Jeremiah prophesies:
"Again you will plant vineyards on the hills of Samaria; the farmers will plant them and enjoy their fruit. (31:5)"

This cannot possibly refer to the return from Babylon. Indeed the Jews were outcasts from Samaria (the West Bank so-called) even in Jesus' day. And the re-gathering is from all points of the compass.

"See, I will bring them from the land of the north and gather them from the ends of the earth. Among them will be the blind and the lame, expectant mothers and women in labor; a great throng will return. They will come with weeping; they will pray as I bring them back. I will lead them beside streams of water on a level path where they will not stumble, because I am Israel's father, and Ephraim is my firstborn son.
"Hear the word of the LORD, O nations; proclaim it in distant coastlands: 'He who scattered Israel will gather them and will watch over his flock like a shepherd.'
For the LORD will ransom Jacob and redeem them from the hand of those stronger than they. (31:8-11)
Donald Boyd 09/07/2009 16:33
Sorry, Clive, but nothing that you have quoted proves that Ezek 37:11-14 “cannot possibly refer to the return from Babylon”.

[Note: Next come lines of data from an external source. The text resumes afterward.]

# ML estimates for materials that may not exist (not simulated directly)

With ML-r²SCAN+rVV10, we obtain for PdTe2S2 in C2/m a visible transmittance T_vis at a film thickness of 10 nm of 38 %.
With ML-r2SCAN meta-GGA, we obtain for MoCaSrTe4 in Pbam a visible transmittance T_vis at a film thickness of 10 nm of 54 %.
Calculations on ZrTa4Ti4GaSi2Pd4 in R-3m with ML-r2SCAN meta-GGA yield a visible transmittance T_vis at a film thickness of 10 nm of 19 %.
Calculations on HoTe4 in P4/mcc with ML-r²SCAN+rVV10 yield a visible transmittance T_vis at a film thickness of 10 nm of 37 %.
With ML-r2SCAN meta-GGA, we obtain for Ca2RuAu in P4/mmm a visible transmittance T_vis at a film thickness of 10 nm of 36 %.
With ML-r2SCAN meta-GGA, we obtain for Ni21Mo2B7 in Fm-3m a visible transmittance T_vis at a film thickness of 10 nm of 20 %.
With ML-r2SCAN meta-GGA, we obtain for Pd4Lu5La3 in Pmm2 a visible transmittance T_vis at a film thickness of 10 nm of 29 %.
With ML-r2SCAN meta-GGA, we obtain for Al4AgMg in C2/m a visible transmittance T_vis at a film thickness of 10 nm of 10 %.
Calculations on InPdV6 in Pm-3 with ML-r2SCAN meta-GGA yield a visible transmittance T_vis at a film thickness of 10 nm of 16 %.
With ML-r2SCAN meta-GGA, we obtain for InVNb2Sc2 in Pmm2 a visible transmittance T_vis at a film thickness of 10 nm of 21 %.
With ML-r2SCAN meta-GGA, we obtain for MgNiSi in Pnma a visible transmittance T_vis at a film thickness of 10 nm of 35 %.
Calculations on Ni6BBi2 in C2/m with ML-r2SCAN meta-GGA yield a visible transmittance T_vis at a film thickness of 10 nm of 24 %.
With ML-r2SCAN meta-GGA, we obtain for Al3Ti2Y50La8 in P2/c a visible transmittance T_vis at a film thickness of 10 nm of 27 %.
With ML-r2SCAN meta-GGA, we obtain for Ca3C2Pd3 in P63/mcm a visible transmittance T_vis at a film thickness of 10 nm of 42 %.
With ML-r2SCAN meta-GGA, we obtain for CoTi4S8 in C2/m a visible transmittance T_vis at a film thickness of 10 nm of 43 %.
With ML-r2SCAN meta-GGA, we obtain for NbRhSiGa2 in P4/nmm a visible transmittance T_vis at a film thickness of 10 nm of 20 %.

Ga4S7SeZn2 (space group I4mm) | ML-r2SCAN+rVV10 | electron effective mass m*: 0.28 mₑ
Ti(O) alloy at 400 K | ML-r²SCAN | ΔG_seg (bulk → GB): -0.13 eV
SrZn2As2(0001) deposited on CdTe(110) | ML-r2SCAN+rVV10 (remark: this method failed a lab check) | work of separation W_sep: 0.43 J m⁻²
Sn(100) on a ZnGa2O4(001) substrate | ML-r2SCAN+rVV10 with HSE06 band edges | Schottky barrier Φ_n: 0.63 eV
Al2Sn4Zr3 (space group C2), (110) slab | an ML model of the study of adsorption in HSE06+D4 (starting from r2SCAN's structures) | HSE06-D4 E_ad of O: -1.84 eV
WC(10-10) on ZrSe2(0001) | ML-r2SCAN+rVV10 with HSE06 band edges (remark: this method failed a lab check) | Schottky barrier Φ_n: 0.42 eV
AsNi5Zn2 (space group Cmmm) | ML-r²SCAN | bulk elastic modulus: 180 GPa
S3SeZn4 (space group P-43m), lithium on the zinc site (Li_Zn) | ML-r2SCAN with HSE06 band edges (remark: further charges may be stable) | E(0/−) - E_VBM: 0.25 eV
Ba4In2MgNi7Sn2 (space group Pmn2_1) | ML-r²SCAN | Drude plasma energy ħΩ_p: 2.60 eV
BCeMoO6 (space group P2_1/c) | ML-r²SCAN (remark: without LO-TO splitting) | ω_max(Γ): 1253 cm^-1
AlAs(110)/Mg2NF(001) interface | ML-r2SCAN+rVV10 with HSE06 band edges | valence-band edge of AlAs above that of Mg2NF: 0.97 eV
WB(001) on Te(10-10) | ML-r2SCAN+rVV10 with HSE06 band edges (remark: this method failed a lab check) | Schottky barrier Φ_n: 0.22 eV
As2Ba4S (space group I-42d), (102) slab, from the bulk band edges | ML-r2SCAN+rVV10 | ionization energy: 3.18 eV
IrCu2Ga7 (space group P4/mnc), neutral Ir vacancy, Ir-rich | ML-r²SCAN | formation energy E_f: 2.31 eV
AlCoY5Zn (space group I4/mcm) | ML-r²SCAN | Drude plasma energy ħΩ_p: 1.94 eV
Ag9Al2Sr (space group I4_1/amd), (210) slab | ML-r²SCAN | WF: 3.91 eV
HfN4W2 (space group Pmc2_1), (102) slab | ML-r²SCAN | WF: 4.16 eV
Mg2Se2TeZn (space group Cmme) | ML-r2SCAN and r2SCAN+rVV10 | electronic part of the relative permittivity (ε_el): 5.01
Au2CTi2 (space group P-3m1) | ML-r²SCAN | formation energy from the elements: -0.63 eV per atom
F-terminated diamond(110) covered by YZn12 | ML-r²SCAN | interfacial energy per unit area (γ_int): -3.86 J m⁻²
Sb(0001) on a Zr-terminated CaZrO3(010) substrate | ML-r2SCAN+rVV10 with HSE06 band edges | Schottky barrier Φ_n: 3.02 eV
Pu6S3Se11W (space group R3) | ML-r2SCAN+D4 | formation energy from the elements: -1.51 eV per atom
a-Al0.46Y0.4Si0.14O1.57 | ML-r²SCAN (remark: a learned potential made the glass) | estimated gap with tail states: 4.36 eV
La12Hf3Mo4N5 (space group Pmm2), (100) surface | an ML model of the study of adsorption in HSE06 (starting from r2SCAN's structures) | HSE06-calculated hydrogen adsorption energy ΔE_H: -1.08 eV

“Cannot possibly” is a strong opinion which merits plain exegesis to prove it instead of mere assertion.

Ezek 37:11-14 is the Lord’s explanation of what Ezekiel saw in the valley. The Lord says it is about the Jews who are alive in Ezekiel’s day and who say that their hope is lost v11. Ezekiel is to tell them that the Lord will bring them into the land of Israel v12.

Ezek 37:15ff is a separate word from the Lord with another message. It is evident that the latter part of the chapter finds its fulfilment in New Testament times.
Ian Allan (Guest) 09/07/2009 18:01
Sorry Donald, but to draw a line of (millennia of) history between one sentence and the next (forget about verse numbers, these were inserted by man) without proof is lacking in honesty to the Word.

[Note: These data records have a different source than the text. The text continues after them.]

# Approximate values from a learned model (not calculations)

trigonal ScZnMoW2N6 (space group P-3m1)
functional: ML-r2SCAN
energy gain of the FM state over the most stable alternative spin configuration: -2 meV per magnetic atom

Machine-learning estimates for possibly hypothetical materials (not calculations)

[ML-r2SCAN+U] Na3U4O12 (space group R-3): mh = 45 m₀
[ML-r2SCAN] Ca5O15Ta4 (space group No. 165), (10-16)-oriented surface: E_surf = 1.2 J m-2
[ML-r2SCAN+rVV10] Im-3m Mo(100) on Fd-3m TiW(100) [bcc (100)] (remark: this method failed a lab check): work of separation = 6.3 J m-2
[ML-r2SCAN] LaYInSi (space group Amm2): compression modulus = 65 GPa
[an ML model of the study of adsorption in HSE06+D4 (starting from r2SCAN's structures)] Ca4Cd3Hf8O24Zn (space group No. 2), (001)-oriented surface: fluorine adsorption energy E_ads at the HSE06-D4 level = 1.9 eV
[ML-r2SCAN] AcCuBi3IO7 (space group P4/mmm): mh = 1.1 m₀
[ML-r2SCAN+D3] amorphous As45Ga55 (remark: a learned potential made the glass): ΔEf = -0.4 eV atom⁻¹
[ML-r2SCAN] AsHfPd2 (space group No. 64) (remark: without LO-TO splitting): top zone-centre optical mode = 232 1/cm
[ML-r2SCAN+rVV10 with HSE06 band edges] I-42m Cu2CdGeSe4(001) on P63/mmc MoTe2(0001): Ev(film) - Ev(substrate) = 0.3 eV
[ML-r2SCAN with hybrid band edges] film of a-B2S3 on InGaAs2 (remark: a learned potential made the glass; this method failed a lab check): electron barrier height = 2.9 eV
[ML-r2SCAN+rVV10] a-Fe0.47B0.35N0.08H0.1 (2.647 g/cm3) (remark: a learned potential made the glass): Young's modulus of elasticity = 312 GPa
[ML-r2SCAN] C2CsO12Ti3Y (space group No. 2), T/K = 300: kL (no isotope scattering) = 1.7 W/(m·K)
[ML-r2SCAN] a-Fe0.53Si0.04B0.43 (remark: a learned potential made the glass): mass density (ρ) = 6.6 g cm⁻³
[ML-r2SCAN] Se4SrTb2 (space group No. 63): rigidity modulus = 27 GPa
[ML-r2SCAN] Ca3O7Pb2 (space group No. 139): CBM effective mass = 0.4 m₀
[ML-r2SCAN] ZnGeSiO5 (space group P21), (100) surface: E_surf = 0.8 J m-2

Chapter 37 (and I only quote the ch. for reference purposes) follows on from Chapter 36 (I am not being facetious) which in turn speaks time and again about the scattering throughout the nations (plural) - not Babylon.

However I do not believe that a Christian's view on God's latter day purposes can be won by argument. In spite of the overwhelming evidence provided by Scripture that God still has a purpose for His city, His land and His chosen people, it seems that this is still denied by a huge section of the church.

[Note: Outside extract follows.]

{"compound": "V2MoRu", "space_group": "P4/mmm, #123", "method": "ML-r²SCAN", "Drude plasma frequency [eV]": 4.88}
{"compound": "Nb3Al2In2Ga2Cu3", "space_group": "P1, #1", "method": "ML-r²SCAN", "Drude plasma frequency [eV]": 2.25}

To me it is a matter of whether hearts are willing/prepared to receive the evidence before minds can be convinced. It is the same dynamic with Jews and their seeing Jesus as their Messiah. The Scriptural evidence is all there for the Jews, but it is only as they open up to the truth that they can come to see it.

It is the same 'denial' dynamic which underlies Replacent Theology.
Donald Boyd 10/07/2009 18:13
Ian, the point is still not proven. “Lacking in honesty” is strong language which needs proof instead of mere assertion. For some reason you cannot see a lengthy period of time between the fulfilment of Ezek 37:11-14 and the fulfilment of the subsequent verses, although they are separate messages. Presumably you think there is a short period of time, and you refer me to Ezekiel 36. Well, Ezek 36:8 says that the land can expect the Jews to return soon. If you are right, it took several millennia for this “soon” to arrive in 1948. Rather, the fulfilment was in Old Testament times.

Your ‘proof’ seems to be their “scattering throughout the nations (plural) - not Babylon.” Yet Ezek 36:19 says that they are already “dispersed through the countries” in Ezekiel’s time. It doesn’t say only Babylon. The Jews were already scattered among various countries, including Babylon, so when they return God naturally says that He will gather them from these countries Ezek 36:24.

I don’t subscribe to Replacement Theology and I believe that the Jews will yet nationally acknowledge Jesus Christ as Lord according to Romans 11. Shalom.
Ian Allan (Guest) 10/07/2009 20:58
Donald said:
"I don’t subscribe to Replacement Theology and I believe that the Jews will yet nationally acknowledge Jesus Christ as Lord according to Romans 11."

I think that we are agreed. However I also believe that the 'eternal' covenant with Abraham re 'the land' also applies. Ultimately however God calls Israel 'My land', and the Jews 'My chosen' and Jesus is coming back to the Mount of Olives to reign in Mt. Zion - God's 'Holy Hill'.